When the ax fell at Target Corp., no one actually swung it.
The news that several thousand workers at Target's corporate offices in Minneapolis will lose their jobs emerged in the next-to-last paragraph of a statement handed to reporters covering a presentation executives made to financial analysts Tuesday in New York.
Just as those reporters started tweeting and posting Web alerts, Target employees got an e-mail from Chief Executive Brian Cornell that described the initiatives he and other executives were presenting to analysts. In the next-to-last paragraph, it mentioned job eliminations at headquarters, though without any mention of how many.
Vagueness is common at companies that undergo massive downsizing, analysts said Wednesday. Corporate leaders try to preserve flexibility, defer difficult decisions and avoid unpleasant discussions for as long as possible.
But a successful corporate transformation involves enormous communications work, empathy and even psychological resources, they said.
"A lack of information breeds uncertainty," said John Budd, industrial relations chair at the Carlson School of Management at the University of Minnesota. "Alleviating uncertainty requires open communication and high levels of transparency."

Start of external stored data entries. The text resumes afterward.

Hf 2.664 0.421 22.988
Hf 7.915 0.421 22.983
Hf 2.667 3.92 22.99
Hf 7.916 3.92 22.99
Hf 2.667 7.418 22.985
Hf 7.918 7.418 22.989
Hf 0.078 2.17 24.092
Hf 5.329 2.169 24.094
Hf 0.08 5.669 24.093
Hf 5.329 5.667 24.095
Hf 0.079 9.168 24.094
Hf 5.332 9.167 24.087
O 1.223 0.421 24.517
O 4.032 0.422 24.459
O 6.474 0.416 24.509
O 9.28 0.423 24.46
O 1.227 3.917 24.515
O 4.033 3.926 24.468
O 6.477 3.916 24.519
O 9.284 3.926 24.465
O 1.229 7.417 24.515
O 4.036 7.42 24.458
O 6.479 7.421 24.516
O 9.286 7.421 24.464

A slab (Ce6Hf24O111Si24Y2), relaxed in r2SCAN:
167
Lattice="10.5 0 0 0 10.5 0 0 0 30" pbc="T T F"
O 10.174 3.996 5.499
O 0.719 6.55 5.567
O 10.313 9.225 5.66
O 7.575 3.194 5.801
O 9.475 1.37 5.89
O 2.319 4.42 5.877
O 6.128 1.006 5.977
Si 0.816 5 6.131
Si 9.132 2.937 6.207
O 4.923 3.544 6.152
Si 0.765 8.012 6.27
O 2.261 8.677 6.331
O 4.152 6.164 6.42
Si 10.264 0.127 6.544
Si 6.217 2.586 6.478
O 5.412 8.695 6.554
O 3.888 0.28 6.73
Si 3.755 4.588 6.65
O 1.303 0.606 6.76
Si 5.433 10.312 6.871
Si 2.505 10.096 7.133
Si 4.936 7.294 7.296
O 0.504 5.069 7.729
O 6.242 6.45 7.743
O 9.269 3.171 7.812
O 0.287 7.834 7.815
O 9.679 10.195 8.007
O 6.409 2.52 8.103
O 3.454 4.271 8.214
O 8.171 8.088 8.164
O 6.099 10.469 8.354
Si 9.75 4.507 8.597
O 4.032 7.667 8.6
Si 9.619 8.668 8.565
O 8.523 5.543 8.723
Si 7.463 6.754 8.736
O 2.544 9.824 8.725
O 1.496 2.86 8.936
Si 6.594 1.3 9.164
Si 2.463 4.1 9.477
Si 3.447 8.712 9.649
O 7.995 1.277 9.925
O 1.863 5.534 9.905
O 9.931 4.022 10.145
O 9.825 8.4 10.09
Ce 1.912 1.38 10.325
O 5.419 1.509 10.283
O 6.935 7.039 10.277
O 4.609 9.506 10.423
O 2.476 7.987 10.663
O 2.995 3.317 10.809
Si 2.002 6.513 11.209
Si 4.811 0.391 11.272
Ce 9.012 2.543 11.352
O 3.316 0.773 11.721
Si 10.061 8.136 11.684
O 0.514 6.827 11.799
Si 7.107 7.229 11.908
O 0.321 9.543 11.947
O 0.482 1.593 12.035
O 3.073 5.838 12.177
O 8.53 7.967 12.22
O 5.82 0.211 12.525
O 7.097 5.759 12.572
O 5.928 8.099 12.662
Si 0.24 0.251 13.025
O 8.051 3.355 12.989
O 5.285 3.186 13.085
Ce 3.584 4.018 13.295
O 9.261 0.408 13.597
Si 5.64 9.418 13.604
Si 7.848 4.857 13.723
O 1.494 10.49 13.986
O 9.27 5.491 14.076
O 4.09 9.67 14.12
O 10.3 8.021 14.252
O 3.321 1.827 14.363
Y 6.686 1.857 14.414
Si 2.941 0.251 14.648
O 6.8 9.752 14.639
O 2.066 5.818 14.753
O 6.904 4.506 14.971
Ce 9.022 9.159 15.327
Hf 0.164 6.205 15.404
O 3.987 4.204 15.725
O 8.299 2.306 15.798
O 5.501 1.507 16.16
O 2.751 0.308 16.266
O 10.177 0.446 16.277
Hf 3.424 6.058 16.314
O 4.88 7.398 16.317
Hf 3.615 2.343 16.423
O 9.881 4.675 16.554
O 9.768 7.617 16.649
Si 8.891 1.285 16.886
Y 7.707 4.279 16.976
O 1.716 2.578 17.053
O 7.778 0.117 17.185
O 1.613 6.259 17.241
Hf 1.12 0.622 17.881
O 7.088 6.049 18.092
Hf 6.027 0.886 18.163
O 9.618 2.022 18.178
Hf 5.666 7.462 18.22
O 4.306 2.123 18.324
O 7.117 2.594 18.29
O 4.227 5.973 18.254
Ce 0.502 4.005 18.37
O 5.064 9.482 18.465
O 2.202 9.566 18.56
O 10.097 9.712 18.602
Ce 0.589 7.759 18.672
O 9.85 5.883 18.896
O 1.648 1.657 19.476
O 7.327 8.078 19.497
O 2.256 4.309 19.58
O 7.193 0.593 19.855
Hf 8.235 6.216 19.939
Hf 3.607 9.303 19.941
Hf 8.393 2.418 20.036
Hf 8.622 9.623 20.049
Hf 3.338 2.502 20.068
O 7.648 4.323 20.133
Hf 3.446 5.826 20.09
O 2.227 7.491 20.067
O 4.753 7.572 20.336
O 10.03 3.709 20.388
O 4.287 0.657 20.511
O 9.691 7.798 20.535
O 9.65 0.779 20.631
O 4.558 4.157 20.583
O 3.363 2.431 22.158
O 8.614 2.433 22.163
O 3.354 5.917 22.161
O 8.604 5.917 22.163
O 3.361 9.42 22.16
O 8.613 9.42 22.161
O 0.638 9.417 22.35
O 0.637 2.422 22.353
O 5.888 2.426 22.356
O 0.631 5.919 22.358
O 5.88 5.925 22.362
O 5.884 9.421 22.357
Hf 4.773 0.675 22.645
Hf 10.024 0.669 22.643
Hf 4.767 4.173 22.648
Hf 10.014 4.169 22.649
Hf 4.767 7.672 22.648
Hf 10.019 7.668 22.646
Hf 2.105 2.422 23.741
Hf 7.356 2.425 23.745
Hf 2.1 5.917 23.745
Hf 7.351 5.922 23.749
Hf 2.104 9.417 23.741
Hf 7.354 9.422 23.743
O 3.395 0.674 24.109
O 8.647 0.674 24.11
O 3.391 4.171 24.119
O 8.641 4.173 24.124
O 3.392 7.67 24.116
O 8.644 7.67 24.114
O 0.956 0.667 24.168
O 6.207 0.673 24.171
O 0.95 4.169 24.175
O 6.2 4.173 24.177
O 0.952 7.67 24.173
O 6.202 7.677 24.178
Ga 4.237 10.823 3.294
O 4.603 12.645 3.281
O 3.392 3.742 3.525
O 3.619 7.921 3.525
Ga 5.554 7.966 3.484
Zn 9.601 8.658 3.655
O 0.497 2.179 4.206
Ga 12.221 2.663 4.23
O 10.365 6.846 4.215
O 11.921 4.511 4.318
Ga 3.633 0.329 4.425
Zn 11.971 11.912 4.526
O 7.416 5.288 4.775
O 3.346 10.407 4.827
Zn 8.782 3.767 5.147
O 4.46 1.729 5.261
O 3.921 5.507 5.341
O 5.703 7.918 5.34
Ga 3.903 3.525 5.43
Zn 3.331 8.554 5.359
Zn 8.831 6.526 5.509
O 8.734 8.821 5.522
O 0.121 12.261 5.487
O 11.809 1.461 5.571
In 0.457 0.796 5.782
Zn 2.097 11.495 5.834
O 11.387 10.646 5.871
In 11.728 6.026 5.977
O 2.746 13.324 5.976
In 5.816 5.838 6.165
O 9.92 5.006 6.253
O 2.303 3.567 6.385
Ga 7.077 8.605 6.383
O 5.507 3.824 6.628
Ga 10.218 9.429 6.572
O 8.857 2.614 6.667
Zn 2.095 5.581 6.715
O 2.473 7.536 6.665
Zn 10.482 1.434 6.901
O 0.034 5.729 6.894
O 7.527 6.855 7.023
O 11.017 7.816 7.024
Zn 13.045 10.892 6.978
Zn 4.189 0.9 7.058
O 1.371 10.288 7.096
In 6.969 2.691 7.537
O 6.072 0.799 7.621
O 0.607 1.558 7.629
O 6.378 9.454 7.797
Ga 9.805 4.182 7.911
Ga 1.791 8.709 7.906
Ga 1.957 2.832 8.064
O 9.539 10.193 8.125
O 10.126 0.121 8.228
Zn 10.57 11.829 8.432
O 10.967 2.817 8.509
O 3.438 1.811 8.587
O 2.649 4.85 8.643
O 5.274 6.468 8.619
Zn 13.057 6.45 8.582
O 8.026 4.34 8.651
O 10.826 5.588 8.741
O 0.198 8.26 8.719
O 12.333 11.163 8.745
Zn 10.519 7.551 8.891
Zn 12.873 2.078 9.018
Zn 4.968 8.584 9.02
In 7.306 6.36 9.097
Ga 6.753 0.159 9.185
O 3.096 8.823 9.245
In 7.853 9.753 9.311
Ga 4.224 5.246 9.499
O 7.501 12.032 9.531
O 7.883 1.643 9.572
O 8.756 7.717 9.643
O 0.966 3.019 9.661
In 10.063 1.343 9.949
O 5.343 3.736 9.881
Ga 4.444 2.086 10.078
In 12.81 9.701 10.059
Zn 11.231 4.581 10.32
O 5.36 0.479 10.382
O 13.046 5.638 10.376
O 6.321 8.724 10.401
In 1.449 4.811 10.462
O 12.076 1.269 10.592
O 11.237 8.356 10.639
In 7.61 3.47 10.671
Zn 2.392 8.333 10.922
O 3.12 6.065 10.956
O 9.761 3.298 11.054
O 7.556 5.621 11.133
Ga 8.379 12.134 11.142
O 10.016 12.935 11.129
Zn 9.119 6.912 11.415
O 0.508 8.564 11.436
O 8.563 10.296 11.369
O 3.828 2.177 11.798
O 10.7 5.834 11.89
In 12.507 7.064 11.934
O 12.046 10.847 11.881
O 5.141 10.917 12.147
Ga 12.53 1.519 12.318
In 6.633 9.428 12.337
In 5.344 13.014 12.25
O 1.631 3.952 12.425
In 10.38 9.511 12.389
O 7.442 13.015 12.419
O 0.86 1.043 12.531
O 1.507 10.993 12.46
Ga 11.152 12.341 12.478
Ga 2.23 2.243 12.625
O 6.819 3.231 12.598
Zn 1.48 12.792 12.624
O 3.162 8.401 12.711
O 12.228 3.284 12.809
In 6.474 5.508 12.912
In 10.217 4.195 12.998
O 9.013 8.058 12.989
In 3.047 6.349 13.074
Zn 0.246 9.682 13.068
In 3.407 10.472 13.175
O 3.395 12.784 13.242
O 0.29 6.074 13.295
O 11.741 0.277 13.44
O 4.564 4.997 13.419
O 6.357 7.621 13.411
Ga 0.132 4.244 13.48
O 11.951 8.5 13.473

As the news spread Tuesday, Cornell and other executives were still on stage taking questions from analysts. No one brought up the number of people being affected by the cuts, part of a $2 billion cost-reduction program. When an analyst asked how Target can minimize the friction and distraction of downsizing, Cornell said he appointed a senior executive to lead it. "We recognize it is a time of significant change," he said.
For Target employees, who have been expecting cuts and new direction since Cornell arrived last August, Tuesday's news at least provided a sense of the scale of downsizing the new leader thinks is necessary.